In SAS Institute, Inc. v. ComplementSoft, LLC, Nos. 2015-1346 & 2015-1347 (Fed. Cir. June 10, 2016), the Federal Circuit found error in a final written decision rendered by the Patent Trial and Appeal Board. The Board adopted a new construction for a term it had construed differently in its institution decision. The Court stated that the Administrative Procedure Act (APA) prevents the Board from “chang[ing] theories in midstream without giving [the parties] reasonable notice of the change and the opportunity to present argument under the new theory.”

The Federal Circuit affirmed the Board’s decision for terms that had not been previously construed, but vacated and remanded the aspects of the Board’s decision relying on the new claim construction “so that the parties may address [the] new construction that the Board adopted in its final written decision after interpreting the claim differently before.” Judge Stoll wrote, “[i]t is difficult to imagine either party anticipating that already-interpreted terms were actually moving targets, and it is thus unreasonable to expect that they would have briefed or argued, in the alternative, hypothetical constructions not asserted by their opponent.”

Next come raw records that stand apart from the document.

According to ML-DFT-r2SCAN, a dilute Ir solute in Ga (Fm-3m) has a solution energy relative to the elemental solute of -0.9 eV.

At the ML-DFT-r2SCAN level, the (100) surface of NaSrTiTaO6 (F-43m) shows a surface energy σ of 1.2 J/m².

According to ML-r2SCAN+rVV10, a-B₀.₃₂₉C₀.₆₇₁:H (30 at.% H, mass density 2.339 g cm⁻³) (remark: a learned potential made the glass) has a modulus of elasticity of 308 GPa.

According to ML-r2SCAN+rVV10, the (001) Y₅RuSb₂ surface (Pnma) has a work function φ of 3.0 eV.

At the ML-DFT-r2SCAN level, Cr₆AgSe₂ (P6̄2m) shows a compression modulus of 73 GPa.

According to ML-DFT-r2SCAN, the (213̄4) Hf₃UN₆ surface (R3̄) has an ionisation energy of 4.2 eV.

According to ML-r2SCAN+rVV10 with HSE06 band edges, monolayer BiOBr on Ca2N (remark: this method failed a lab check) has an n-type Schottky barrier of -0.7 eV.

At the ML-r2SCAN+rVV10 with HSE06 band edges level, a Ta₂Ni(211) [I4/mcm]/InP(111)B [F4̄3m] Schottky contact (remark: this method failed a lab check) shows an n-type Schottky barrier of 0.5 eV.

According to ML-r2SCAN+rVV10, a-Sr₁₈.₂Ta₁₃Hf₆O₆₂.₈ (remark: a learned potential made the glass) has a mass density of 6.5 g/cm^3.

At the ML-DFT-r2SCAN level, nickel-tantalum-aluminum metallic glass (57 at.% Ni, 34 at.% Ta and 9 at.% Al) (remark: a learned potential made the glass; the modulus is about 15% above a fully relaxed glass's) shows a modulus of elasticity of 147 GPa.

At the ML-r2SCAN+rVV10 level, a-Bi₂₀.₂Sn₁₆.₅O₆₃.₃ (remark: a learned potential made the glass) shows a modulus of elasticity of 70 GPa.

According to ML-DFT-r2SCAN, a neutral Al vacancy in Ir2Al3 (P-3m1) (Al-rich) has a formation enthalpy of 3.1 eV.

According to ML-DFT-r2SCAN, the (010) surface of Ag2Cr2GeS6 (C2/m) (from the bulk band edges) has an ionisation energy of 6.3 eV.

According to ML-r2SCAN+rVV10, a-Si₂₈Ta₄.₆O₆₇.₄ (remark: a learned potential made the glass) has an energy of formation from the elements of -3.0 eV per atom.

At the ML-r2SCAN with HSE06 band edges level, the point defect K_Sr in SrGeSeO₆ (P3̄1c) (remark: further charges may be stable) shows an acceptor ionization energy (0/−1) of 1.4 eV.

At the ML-DFT-r2SCAN level, Sc₃Ir₇La₄ (C2/m) shows a shear modulus μ of 35 GPa.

SAS additionally argued that the Board’s final written decision should have addressed the patentability of all claims challenged in its petition, even those the Board did not institute. But the panel followed its recent holding in Synopsys, Inc. v. Mentor Graphics Corp., 814 F.3d 1309 (Fed. Cir. 2016), which rejected “SAS’s argument that the Board must address all claims challenged in an IPR petition in its final written decision.” Judge Newman echoed her Synopsys dissent, arguing that the Board’s failure to address non-instituted claims in the final written decision undermines the goals of the AIA because “[f]inal determination of the validity of a challenged patent is not achieved when the PTO selects, at its sole and unreviewable choice, which claims it will review and which it will not touch.”